A yearlong subscription to an online service that will do credit and criminal checks for three county offices got unanimous approval from Brown County Commissioners on Monday.

Amy Hamrick, an administrative assistant for the county, told commissioners the service would be utilized by three departments. Vance Hill, investigator with the district attorney’s office, and Tony Aaron, detective for the Brown County Sheriff’s Office, will use the service for criminal record and background checks. Hamrick said she would use the service to run basic credit checks for those applying for indigent health care.

“It will show if there’s a car payment they’re not reporting, or if they’re reporting all income and payments,” Hamrick said.

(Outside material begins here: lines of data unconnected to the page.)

Orthorhombic Pt3Pd2Ge2Si3 from first principles

Pt3Pd2Ge2Si3 was modelled from Ru3Pd2Ge2Si3 (Cmmm; itself made from RuSi by substitution) by replacing Ru by Pt.

How was it computed?
PBEsol: plane-wave DFT (our DFT code), gave the structure

Computing times, on virtual CPUs of a shared Intel Xeon (Granite Rapids) server
Method | k-points | One run
PBEsol (our DFT code) | 10×7×7 | 3.2 min on 1 CPU
TPSS (VASP) | 10×7×7 | not given
One run is the wall time to compute the 10-atom cell from scratch, at fixed geometry with those k-points, plus any analysis of its bands, orbitals and charges, which differs between methods.

A machine-learned potential finds that this structure, once disturbed, distorts and gains at least 205 meV per atom. The density of states is a broadened average over interpolated bands, and can be 20% or more from the value at the Fermi level itself.

Where are the atoms?
data_Pt3Pd2Ge2Si3
_symmetry_space_group_name_H-M 'Cmmm'
_symmetry_Int_Tables_number 65
_cell_length_a 4.583
_cell_length_b 21.515
_cell_length_c 2.976
_cell_angle_alpha 90
_cell_angle_beta 90
_cell_angle_gamma 90
loop_
_atom_site_label
_atom_site_fract_x
_atom_site_fract_y
_atom_site_fract_z
Si1 0 0.5 0.5
Si2 0 0.3039 0.5
Ge1 0 0.104 0.5
Pt1 0 0.4041 0
Pt2 0 0 0
Pd1 0 0.211 0

What does the calculation predict?
Property | PBEsol
Formation energy (eV/atom) | −0.278
Volume per atom (Å³) | 14.67
Density of states at E_F (states/eV per atom) | 0.36

It has no band gap in PBEsol. The machine-learned potential SevenNet-l3i5 has no result, as it relaxes the crystal to another structure.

The basic monthly charge for the service, available through LexisNexis, is $30, which Hamrick said would be split evenly by the three entities. Some of the more difficult searches, or exceeding an allotted number could raise the monthly charge, but Hamrick said the individual departments would be responsible for charges beyond the basic subscription rate.

Not every case will require a check, Hamrick said. And the three who would be using the service, she said, thought that it would be rare to need services beyond what the $30-a-month basic rate would cover.

The only other agenda action item was to give preliminary approval to the newly formed Woodbridge Estates, formerly part of the Oak Point subdivision. Woodbridge Estates will have 47 waterfront lots. Commissioners voted unanimously to give the preliminary approval to the new plat.

In his report to the court, Don King, surveyor for the county, “strongly urged” the county “to get with the city” to “get together and hire engineers to map flood elevations.” King said the 1994 Corps of Engineers report is not complete, and the data from a 1979 Freese and Nichols study was never intended to be used to determine flood elevations. There is a risk that FEMA could use the old and incomplete data to determine a higher-than-ever flood plain for the county, King said.

“Y’all can’t take action on anything I say today, but I would strongly urge this court to get with the city, and hire engineers who can get the study done.”